• Wed. Mar 26th, 2025

Movie Curiosities

The online diary of an aspiring movie nerd

And I thought 2024 was a bad year for movies.

Granted, the first couple months of the year are typically the slowest, and it’s not like the past few months have been completely void of good cinema. (Seriously, that Novocaine/Black Bag/The Day the Earth Blew Up weekend was serendipity like nothing we deserved.) But regardless of whether it’s shit or gold on the screens right now, box office dollars are down across the board. It’s outright depressing to be a movie geek right now.

So this time, I decided to do something I haven’t done in a while and try a streaming release that looked interesting. And it quickly reminded me why I stopped bothering with direct-to-streaming films.

This one comes to us from writer/director Geremy Jasper, previously responsible for Patti Cake$ in 2017. If you haven’t seen the movie (and if you say you have, I feel reasonably confident calling you a liar), Patti Cake$ was a formulaic yet charming and breathlessly sincere movie about a young woman coming of age and coming up from the gutter to try and make her name as a professional rapper.

*Work request*. According to the movie diary entry, which film was writer/director Geremy Jasper responsible for in 2017?

*Collected data*.
["Al", 0.3947, 0.921, 0.8204], ["Al", 0.5486, 0.3655, 0.8164], ["Al", 0.8136, 0.3488, 0.5255], ["N", 0.2502, 0.0505, 0.947], ["Al", 0.9385, 0.089, 0.5349], ["O", 0.9341, 0.0911, 0.8021], ["Al", 0.1976, 0.7336, 0.8428], ["O", 0.519, 0.847, 0.8466], ["Al", 0.7464, 0.9554, 0.5915], ["O", 0.4731, 0.276, 0.9464], ["Al", 0.1445, 0.4684, 0.6792], ["Al", 0.4014, 0.1456, 0.5914], ["Al", 0.4032, 0.844, 0.6206], ["O", 0.2925, 0.4107, 0.6656], ["Al", 0.8478, 0.4289, 0.8163], ["O", 0.9504, 0.3399, 0.7843], ["O", 0.8429, 0.9655, 0.7184], ["O", 0.5197, 0.668, 0.9092], ["O", 0.8758, 0.3738, 0.995], ["Al", 0.6488, 0.0806, 0.9111], ["O", 0.6212, 0.6057, 0.5697], ["N", 0.0285, 0.239, 0.9483], ["O", 0.2096, 0.5877, 0.8173], ["O", 0.4085, 0.7882, 0.726], ["N", 0.7165, 0.4983, 0.945], ["Al", 0.3805, 0.0696, 0.9079], ["O", 0.8123, 0.7174, 0.895], ["Al", 0.9194, 0.2496, 0.9032], ["Al", 0.7324, 0.5108, 0.5989], ["O", 0.0384, 0.743, 0.8602], ["Al", 0.368, 0.5953, 0.9109], ["O", 0.4491, 0.4479, 0.587], ["O", 0.3737, 0.8646, 0.458], ["O", 0.2995, 0.6017, 0.5976], ["O", 0.0251, 0.7441, 0.9534], ["O", 0.7143, 0.0824, 0.629], ["O", 0.757, 0.2198, 0.9133], ["O", 0.2441, 0.835, 0.6338], ["Al", 0.4524, 0.8224, 0.9065], ["O", 0.7315, 0.6807, 0.4884], ["O", 0.8738, 0.8816, 0.9937], ["O", 0.4373, 0.7911, 0.5666], ["O", 0.0919, 0.5122, 0.7351], ["N", 0.8641, 0.357, 0.4689], ["O", 0.2746, 0.8287, 0.8023], ["O", 0.3733, 0.3674, 0.4584], ["Al", 0.5644, 0.3504, 0.5674], ["Al", 0.1965, 0.1242, 0.7356], ["Al", 0.4062, 0.3043, 0.6831], ["O", 0.7083, 0.0322, 0.9606], ["Al", 0.2067, 0.0652, 0.5234], ["O", 0.0022, 0.3906, 0.6749], ["O", 0.5768, 0.0731, 0.7103], ["O", 0.1579, 0.0966, 0.6427], ["Al", 0.2872, 0.4258, 0.6012], ["O", 0.801, 0.4324, 0.7215], ["O", 0.7994, 0.8276, 0.6226], ["Al", 0.1215, 0.2057, 0.6033], ["O", 0.4692, 0.5084, 0.8006], ["O", 0.0062, 0.8674, 0.6533], ["Al", 0.5337, 0.7325, 0.6975], ["O", 0.6947, 0.6811, 0.8157], ["O", 0.0271, 0.5234, 0.4983], ["O", 0.1191, 0.7622, 0.7434], ["O", 0.5366, 0.3163, 0.72], ["N", 0.8756, 0.4601, 0.5722], ["Al", 0.6902, 0.3204, 0.7425], ["O", 0.4989, 0.5612, 0.4847], ["O", 0.6139, 0.2253, 0.7885], ["O", 0.5189, 0.0111, 0.4899], ["O", 0.6283, 0.9695, 0.5544], ["O", 0.483, 0.713, 0.6431], ["O", 0.3077, 0.7348, 0.8866], ["Al", 0.8781, 0.9942, 0.845], ["O", 0.527, 0.1984, 0.5556], ["Al", 0.9607, 0.8079, 0.9075], ["O", 0.9449, 0.9624, 0.8944], ["O", 0.8079, 0.2112, 0.7294], ["O", 0.1885, 0.1387, 0.7935], ["O", 0.9349, 0.5659, 0.8108], ["Al", 0.678, 0.6552, 0.9286], ["O", 0.1612, 0.3706, 0.8136], ["Al", 0.5902, 0.0872, 0.8225], ["N", 0.4365, 0.0648, 0.7936], ["Al", 0.7131, 0.3767, 0.9047], ["O", 0.3955, 0.3025, 0.8216], ["Al", 0.1309, 0.7681, 0.5226], ["Al", 0.4357, 0.3128, 0.8911], ["O", 0.5111, 0.9738, 0.9182], ["O", 0.8707, 0.8633, 0.4579], ["O", 0.2975, 0.5435, 0.9575], ["Al", 0.6049, 0.5836, 0.7846], ["O", 0.5831, 0.3844, 0.8717],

*Output for this exercise*. Patti Cake$